It's springtime in Washington, D.C. The cherry blossoms have bloomed, the tourists descended, and on both sides of Pennsylvania Avenue a new "scandal" is erupting.

In the Watergate era, there was the controversy about Rosemary Woods and the 18 ½ minute "gap" - a missing portion of a taped conversation of June 20, 1972. Now in connection with "US Attorney-gate" we have a new controversy. The alleged "destruction" of electronic mail sent by employees of the White House through email servers used by the Republican National Committee. The matter raises more important issues for government agencies, companies, ISPs and others. Do I really have an email retention policy, and what emails do these policies apply to?

The US attorney controversy

The immediate issue arises out of an investigation by Democrats on the United States Senate Judiciary Committee into allegations that certain federal prosecutors were fired for improper political purposes. The US Department of Justice asserts that the firings were for perfectly appropriate "performance" reasons and that these prosecutors serve at the pleasure of the President and can be fired for virtually any reason.

The email controversy arose when it was discovered that White House employees may have sent email communications about the US Attorney matter through US government computers or computer systems using email systems operated by the Republican National Committee (RNC.) Unlike most governmental emails, which as I will show have to be retained, there is generally no legal requirement that emails of the RNC be maintained. Thus, at least according to press reports, the emails in the RNC systems were "deleted" after 30 days. Or were they?
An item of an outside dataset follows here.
LAK on r2SCAN geometries predicts that an In atom (neighbours O at 2.11, 2.16, 2.16, 2.18 and 2.27 Å; nearest metal Zn at 3.05 Å; 2.26 Å from the defect) at an O vacancy (charge +1; the missing O was bonded to 3 In and 1 Ga; nearest metals In at 2.1 Å, In at 2.3 Å, Ga at 2.3 Å, In at 2.5 Å and Ga at 3.4 Å) in InGaZnO4 in the amorphous phase (remark: not checked against measurements; a learned potential made the glass; it may ionize in a larger cell; the isotropic part lacks core polarization; this form is never the stable one in HSE06) has a ¹¹⁵In Fermi contact hyperfine coupling of 764 MHz, a ¹¹⁵In HFCC (smallest-magnitude principal component) of 746 MHz, a ¹¹⁵In hyperfine interaction along the principal axis of second-strongest coupling of 747 MHz and a ¹¹⁵In HFCC (largest-magnitude principal component) of 800 MHz.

Personal vs non-personal email

The issues surrounding the controversy are not limited to the United States government. Every company that maintains a mail system has the problem of what to retain, and how to retain it. In addition to a "corporate" email system, companies may also provide employees with access to personal email. This may be through a separate exchange server, but more frequently, companies may allow employees to access their personal email through some form of webmail, either by POP3 or IMAP protocols. Most email systems allow access to email over the web, including AOL, Google's GMail, MSN, and its Hotmail service, Comcast, etc. While many companies expressly prohibit and indeed block access to personal email through their servers, there are actually legal reasons to permit such access.

Corporate or government email, coming as it does from "whitehouse.gov" or "company.com" carries with it an imprimatur of authority. It can be likened to a corporate letterhead or official government stationary. Yet people use such email for much more casual conversations then they would for a formal corporate letter. Nobody would consider whipping out company stationary to write a letter to their doctor or send a quick note to the girl scout troop leader. But an email - no problem. As a result, corporations and government agencies end up sending "official" email about all kinds of matters which do not relate in any way to official business. Indeed, it becomes difficult for recipients of email to effectively determine which communications are intended to bind the company, and which ones aren't - what the law calls "apparent authority".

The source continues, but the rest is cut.